What Training Your Web Designer Needs to Improve Conversion Rate – Sandra Niehaus
In this video interview, conversion and design expert Sandra Niehaus explains what kind of training will help a web designer develop the skills to increase the conversion rate on your website.
Most web designers are highly trained in design, says Niehaus, not in Internet marketing. This is true partly because of the newness of the field. Only in the last few years have there been books such as Lance Loveday and Sandra Niehaus, Web Design for ROI (New Riders, 2007) and Steve Krug, Don’t Make Me Think: A Common Sense Approach to Web Usability (Que, 2000).
First, Niehaus recommends very solid training in design itself. But designers need to be prepared to unlearn a few things. For example, creative expression is not a big part of increasing conversions. Sometimes a decorative element will detract from the main purpose of the webpage and lower conversions.
She recommends that designers research four areas: (1) usability, (2) cognitive psychology, (3) information or data display, and (4) persuasion.
Usability helps you know how to make things easier for the user. Cognitive psychology heps you get into the mind of the visitor and see things from his or her perspective. For usability, Niehaus suggests beginning at usability.gov.
In the area of information display, she recommends the books of Edward Tufte. For conferences, she recommends the new Conversion Conference which is held on the west and east coasts and in Europe. Dr. Wilson suggested the web design conferences offered by Internet Retailer. The Nielsen Norman Group offers Usability conferences.

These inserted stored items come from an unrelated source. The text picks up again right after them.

First-principles data

| Crystal | Space group | Case | Functional | Remark | Result | lab value |
|---|---|---|---|---|---|---|
| B11 TiAu | P4/nmm | +1.6% uniaxial strain along [001], other dimensions held | DFT (LDA) | - | calculated band-gap energy 0.0 eV | - |
| Ga2ScAlO6 | C2/m, no. 12 | using the Lu2ScAlO6 cell parameters | DFT-r2SCAN | - | CBM effective mass 0.32 m₀ | - |
| V2MnPd9 | P4/mmm, no. 123 | - | DFT-PBEsol | - | elastic stiffness constant C13 162.8 GPa; elastic stiffness constant C33 280.6 GPa; elastic stiffness constant C44 121.2 GPa; largest local magnetic moment (spin contribution) 4.006 μB; Poisson's ratio (Hill) 0.303; longitudinal wave velocity of the polycrystalline aggregate 5.473 km/s | - |
| K3Na2AuO2Te | P-4m2, no. 115 | (001)-plane biaxial strain: -2% | r²SCAN+D4 | - | hole effective mass mh* harmonically averaged over directions 1.429 m₀; energy difference ΔE with respect to the unstrained lattice 4.043 meV/atom; mean in-plane stress (negative in compression) -1.270 GPa | - |
| UGeS | I4/mmm, no. 139 | - | DFT-HSE06 | doubtful | bulk elastic modulus 110 GPa | - |
| Al2Zr2Se3S3 | Pm, no. 6 | - | MACE-MPA-0 (machine-learned potential) | without LO-TO splitting | highest phonon wavenumber at q = 0 (without LO–TO splitting) 312 cm⁻¹ | - |
| TiSeS | P-4m2, no. 115 | - | r²SCAN+D3(BJ) | - | volume 26 Å3/atom | - |
| ScSbSe3 | P2_1/m, no. 11 | (001)-plane biaxial strain: -0.8% | HSE06+D3 | - | volume 26 Å3/atom | - |
| MgHg4S4Se | Imm2, no. 44 | - | DFT-PBEsol | - | bulk elastic modulus 58 GPa | - |
| VSe | P6_3/mmc, no. 194 | (0001)-plane biaxial strain: +1% | DFT-HSE06 | not the ground state | magnetization M 1.5 μ_B/atom | - |
| MgV2O5 | Cmcm | at 12 GPa | DFT-PBEsol | - | hole effective mass mh* harmonically averaged over directions 3.193 m₀ | - |
| Y2MnS4 | Fd-3m, no. 227 | uniaxially strained by +3% along [001], zero transverse strain | DFT-PBEsol | - | CBM effective mass 0.24 m₀ | - |
| Fe2AgGa3 | P4/mmm | on the lattice of Fe2AgAl3 | HSE03 | - | mean density of states in a window of roughly ±0.2 eV centred on EF 0.251 states/eV per atom; spin polarisation near the Fermi level -11.31 %; largest local magnetic moment (spin contribution) 2.485 μB | - |
| ScCuS2O8 | C2/m, no. 12 | - | PBEsol+U | doubtful | CBM effective mass 2.45 m₀ | - |
| Co4RuSi5 | P4/m, no. 83 | - | DFT-PBEsol | - | volume 11 Å3/atom | - |
| C6H28N6S6Pb2 | P-1, no. 2 | - | mBEEF | doubtful | hole effective mass mh* harmonically averaged over directions 2.461 m₀ | - |
| Al5B2N5P2 | R3m | - | SevenNet-l3i5 (machine-learned potential) | doubtful: it includes the strain energy of another functional's geometry | formation enthalpy -0.4 eV atom⁻¹ | - |
| Ag4C4N4Te3S | Pm, no. 6 | (001)-plane biaxial strain: +4.5% | DFT-r2SCAN | doubtful | extinction coefficient at 589 nm 0.021 | - |
| alpha-Ti3C2Si | - | (10-10)-plane biaxial strain: +2% | HSEsol | - | calculated band-gap energy 0.0 eV | unstrained Ti3C2Si (P63/mmc): band gap 0 eV (a metal, no gap) |
| MnRh | Pm-3m | - | BEEF-vdW | - | magnetization M 2.1 μ_B/atom | - |
| Li2TlAsS4 | I-42m, no. 121 | (100)-plane biaxial strain: +1.5% | DFT-r2SCAN | doubtful: two programs disagree under PBEsol | CBM effective mass 0.89 m₀ | - |
| WNi2Si2 | I4/mmm, no. 139 | using the NbNi2Si2 cell parameters | DFT-HSE06 | - | calculated band-gap energy 0.0 eV | - |
| MnFe2PdPt2 | P4mm, no. 99 | - | DFT-PBEsol | not the ground state | speed of sound (shear waves, polycrystal) 2.619 km/s; Debye temperature ΘD from the average sound velocity 364.5 K | - |
| Si9C7 | P3m1, no. 156 | at p = 8 GPa | r²SCAN+rVV10 | - | lattice parameter a 2.814 Å; unit-cell parameter c 24.56 Å; density 3.322 g cm⁻³; mean nearest-neighbour distance 1.866 Å; shortest bond length from C to its first coordination sphere 1.529 Å; maximum distance from C to its first-shell neighbors 1.889 Å | - |
| Y6PdIn2 | P-62m, no. 189 | - | DFT-PBEsol | - | volume 27 Å3/atom | - |
| beta-quartz SiO2 | - | uniaxially strained by +1.6% along [0001], zero transverse strain | DFT-r2SCAN | - | mean nearest-neighbour distance 1.615 Å; shortest bond length from O to its first coordination sphere 1.615 Å; maximum distance from O to its first-shell neighbors 1.615 Å | - |
| NbSnS2Se2 | P-3m1 | - | rev-vdW-DF2 | - | lattice parameter a 3.588 Å; unit-cell parameter c 11.97 Å; density 5.397 g cm⁻³; mean nearest-neighbour distance 2.600 Å | - |
| TaNb2Mo3 | P2/m | -1.5% biaxial strain in the (001) plane | DFT-r2SCAN | - | maximum distance from Mo to its first-shell neighbors 2.880 Å; lattice strain Δd/d0 of the (001) planes 2.283 % | - |
| Sr4N2HBr | R-3m, no. 166 | - | DFT-r2SCAN | - | formation enthalpy -1.2 eV atom⁻¹ | - |
| Hf3IrPdIn3 | P-6, no. 174 | (11-20)-plane biaxial strain: -1% | PET-OMat-S (machine-learned potential) | - | energy difference ΔE with respect to the unstrained lattice 2.116 meV/atom; mean in-plane stress (negative in compression) -1.708 GPa | - |
| FeAl | Pm-3m | +1% uniaxial strain along [110] | DFT (LDA) | - | calculated band-gap energy 0.0 eV | unstrained FeAl (Pm-3m): band gap 0 eV (metallic, no gap) |
| InGaCdO4 | R3m | - | DFT-PBEsol | without LO-TO splitting | highest phonon wavenumber at q = 0 (without LO–TO splitting) 602 cm⁻¹ | - |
cubic La2Zr2O7(110) with an orthorhombic GeSe(001) overlayer by r²SCAN+rVV10 with HSE06 band edges -> valence offset (film less substrate) 3.25 eV, conduction offset (film less substrate) -0.96 eV
film of ScSi on Ga2AsSb(001) by r2SCAN meta-GGA -> interface energy -0.73 J/m²
film of trigonal MgBr2(0001) on monoclinic ZrMo2O8(20-1) by r²SCAN+rVV10 -> work of separation 0.18 J/m², shortest distance across 3.04 Å, interface dipole -0.05 eV
Ti0.6Si0.4O2 gate dielectric on 4H-SiC by r²SCAN with hybrid band edges (remark: a learned potential made the glass) -> hole barrier 2.645 eV
tetragonal CuInS2(110) with a cubic GaP(110) overlayer by r²SCAN+rVV10 with HSE06 band edges -> valence offset (film less substrate) 0.05 eV
film of MoNi4 on AlGaN2(0001) by r2SCAN meta-GGA -> interface energy 2.07 J/m²
crystalline Ir/HfO2 interface, with 2 O/nm² at the interface by r2SCAN meta-GGA (remark: a learned potential made the glass; this method failed its lab check) -> effective work function 5.342 eV
monoclinic ZrTe3(001) on an orthorhombic SrGd2O4(001) substrate by r²SCAN+rVV10 with HSE06 band edges (remark: this method failed a lab check: a barrier's change between two metals on one substrate; 4f levels left out) -> electron barrier 2.70 eV, hole barrier 2.38 eV
In0.4375Al0.5625As/Al0.125Ga0.875As grown on AlAs0.875Sb0.125(001) by HSE06+SOC -> electron barrier from the first layer into the second -0.183 eV, hole barrier from the first layer into the second -0.206 eV, calculated first layer's gap 1.643 eV, calculated second layer's gap 1.254 eV
Pd(111) on Ca-ended CaZrO3(010) (orthorhombic perovskite structure) by r²SCAN+rVV10 (remark: this method failed a lab check: a work of adhesion's change between two substrates) -> work of separation 1.31 J/m², work of adhesion (at most twice the metal's surface energy) 1.31 J/m², contact angle 108 degrees
film of cubic Pt(100) on tetragonal PdS(001) by r²SCAN+rVV10 (remark: this method failed a lab check: work of separation) -> work of separation 2.57 J/m²
film of cubic AlP(110) on rhombohedral RbNdO2(10-14) by r²SCAN+rVV10 -> work of separation 0.99 J/m², shortest distance across 1.78 Å, interface dipole 3.49 eV
film of YPt2 on GaP(110) by r2SCAN meta-GGA -> interface energy 0.53 J/m²
cubic YPt3(110) on a monoclinic In6S7(100) substrate by r²SCAN+rVV10 with HSE06 band edges (remark: this method failed a lab check: a barrier's change between two metals on one substrate) -> electron barrier 0.47 eV, hole barrier 0.24 eV
film of tetragonal CoPt(100) on cubic Ta(110) by r²SCAN+rVV10 -> work of separation 5.63 J/m², shortest distance across 2.60 Å, contact potential -0.23 eV
cubic BeS(110) with a cubic BAs(110) overlayer by r²SCAN+rVV10 with HSE06 band edges -> valence offset (film less substrate) 2.56 eV
crystalline TaZrC2/HfO2 interface, with 2 O/nm² at the interface by r2SCAN meta-GGA (remark: a learned potential made the glass) -> work function of the parted electrode 5.316 eV, unrelaxed work of separation 3.125 J/m²
P63/mmc Cd(0001) on P42/nmc ZrO2(001) by r²SCAN+rVV10 -> shortest distance across 2.51 Å, interface dipole -0.11 eV
film of orthorhombic Ag2O3(110) on orthorhombic CaBr2(100) by r²SCAN+rVV10 -> work of separation 1.30 J/m², shortest distance across 1.89 Å, interface dipole -0.52 eV
Pmn21 Cu3AsS4(110) on I41/amd ScVO4(110) by r²SCAN+rVV10 with HSE06 band edges -> valence offset (film less substrate) 3.18 eV, conduction offset (film less substrate) 0.01 eV
amorphous SiO2/predominantly crystalline HfO2 with an oxide layer of 50% dysprosium and 50% tin by r2SCAN meta-GGA (remark: a learned potential made the glass) -> threshold shift -0.231 V, added thickness 2.619 Å, energy per cation from its crystalline oxide 0.300 eV
Ru(0001) on top of bismite-type Bi2O3(−101) by r²SCAN+rVV10 (remark: this method failed a lab check: a work of adhesion's change between two substrates) -> work of separation 1.48 J/m², work of adhesion (at most twice the metal's surface energy) 1.48 J/m², contact angle 123 degrees
film of Pt5Ga3 on InGaAs2(110) by r²SCAN with HSE06 band edges (remark: this method failed its lab check) -> electron barrier 0.05 eV, hole barrier 0.47 eV
Ru(0001) on WSi2(001) (molybdenum disilicide structure) by r²SCAN+rVV10 -> spacing 1.89 Å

Sandra Niehaus is the Vice President of User Experience and Creative Director at Closed Loop Marketing, a firm that focuses on optimizing sites and improving conversion rates through A/B testing, multivariate testing, end-to-end optimization, and coaching and consulting on testing, as well as search engine marketing. This interview was recorded at Conversion Conference West Coast in San Jose, California, May 2010.